#### [Page extract]
╔══

Re: [OMPI users] Recursive use of "orterun" (Ralph H Castain)

Ralph Castain Wed, 11 Jul 2007 18:10:53 -0400

Hmmm...interesting. As a cross-check on something - if you os.system, does
your environment by any chance get copied across? Reason I ask: we set a
number of environmental variables when orterun spawns a process. If you call
orterun from within that process - and the new orterun sees the enviro
variables from the parent process - then I can guarantee it won't work.


What you need is for os.system to start its child with a clean environment.
I would imagine if you just os.system'd something that output'd the
environment, that would suffice to identify the problem. If you see anything
that starts with OMPI_MCA_..., then we are indeed doomed.

Which would definitely explain why the persistent orted wouldn't help solve
the problem.

Ralph



On 7/11/07 3:05 PM, "Lev Gelb" <g...@wuchem.wustl.edu> wrote:

> 
> Thanks for the suggestions.  The separate 'orted' scheme (below) did
> not work, unfortunately;  same behavior as before.  I have conducted
> a few other simple tests, and found:
> 
> 1.  The problem only occurs if the first process is "in" MPI;
> if it doesn't call MPI_Init or calls MPI_Finalize before it executes
> the second orterun, everything works.
> 
> 2.  Whether or not the second process actually uses MPI doesn't matter.
> 
> 3.  Using the standalone orted in "debug" mode with "universe"
> specified throughout, there does not appear to be any communication to
> orted upon the second invocation of orterun
> 
> (Also, I've been able to get working nested orteruns using simple shell
> scripts, but these don't call MPI_Init.)
> 
> Cheers,
> 
> Lev
> 
> 
> 
> On Wed, 11 Jul 2007, Ralph H Castain wrote:
> 
>> Hmmm...well, what that indicates is that your application program is losing
>> the connection to orterun, but that orterun is still alive and kicking (it
>> is alive enough to send the [0,0,1] daemon a message ordering it to exit).
>> So the question is: why is your application program dropping the connection?
>> 
>> I haven't tried doing embedded orterun commands, so there could be a
>> conflict there that causes the OOB connection to drop. Best guess is that
>> there is confusion over which orterun it is supposed to connect to. I can
>> give it a try and see - this may not be a mode we can support.
>> 
>> Alternatively, you could start a persistent daemon and then just allow both
>> orterun instances to report to it. Our method for doing that isn't as
>> convenient as we want it to be, and hope to soon have it, but it does work.
>> What you have to do is:
>> 
>> 1. to start the persistent daemon, type:
>> 
>> "orted --seed --persistent --scope public --universe foo"
>> 
>> where foo can be whatever name you like.
>> 
>> 2. when you execute your application, use:
>> 
>> orterun -np 1 --universe foo python ./test.py
>> 
>> where the "foo" matches the name given above.

╚══

#### [Problem statement]
According to the forum thread on recursive use of "orterun", what prefix on environment variables would mean that "we are indeed doomed"?

#### [Collected material]
╔══

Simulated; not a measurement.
{"formula": "Ba4HgI5", "space_group": "Immm", "property": "band gap", "method": {"name": "HSE06, without phonons or spin–orbit coupling, but for the values that name the coupling", "program": "dft", "known_error": "We have no test on such magnets, and in our tests on 44 magnetic insulators of 3d metals HSE06 missed the measured gap by 0.7 eV on average."}, "notes": ["Whether the gap is direct is judged in the zone of the magnetic cell, which is twice as large as the crystal's primitive cell and folds its bands.", "That is with the moments along c, and is only an estimate, since a magnet's band edges may be other states in the two methods.", "The remaining notes are on the crystal's structure and ground state.", "r²SCAN+rVV10 can choose the wrong magnetic order, or give one to a crystal that really has none."], "caution": "The crystal's structure or ground state is in some doubt; see the notes after the results.", "structure": {"cell": {"a": 5.075, "b": 9.355, "c": 19.995}, "sites": [["Ba", "4g", 0, 0.2571, 0], ["Ba", "4i", 0, 0, 0.3204], ["Hg", "2c", 0.5, 0.5, 0], ["I", "2b", 0, 0.5, 0.5], ["I", "8l", 0, 0.2371, 0.1713]], "relaxed_in": "r²SCAN+rVV10", "starting_structure": "a calculated one from the Alexandria database"}, "values": {"band_gap_eV": 0.51, "gap_type": "indirect", "least_direct_gap_eV": 0.54, "band_gap_with_spin_orbit_eV": 0.53, "sizes_of_the_largest_moments_within_atomic_spheres_μB": {"Hg": 0.44}}, "ground_state": {"method": "r²SCAN+rVV10", "program": "dft", "energy_above_hull_meV_per_atom": 72, "band_gap_eV": 0.29, "band_gap_with_spin_orbit_eV": 0.31, "magnetic_order": "antiferromagnetic"}, "notes_on_the_results": {"notes": ["The gap with spin–orbit coupling is HSE06's, plus the 0.02 eV that the coupling adds to the gap in r²SCAN+rVV10 on this structure.", "The coupling changes the ground state's gap by at most a third, and on average narrows its direct gaps by under a third of the least one, so the bands are taken not to be inverted by it.", "The remaining notes are on the crystal's structure and ground state.", "The crystal's relaxation began in space group C2/m with 10 atoms in the primitive cell, and ended within 0.03 Å of the higher symmetry of space group Immm.", "The ground state's band edges weren't searched for again with spin–orbit coupling, so its gap with that may be too wide."]}, "run_times": {"this_property": ["HSE06 single point with band energies, 2 runs (20 atoms, 8 k-points, spin-polarised): 94 s (bands at 4 k-points) and 2.7 min (bands at 7 k-points) on 32 vCPUs (Intel Xeon)."]}}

╚══

#### [Your solution]
OMPI_MCA_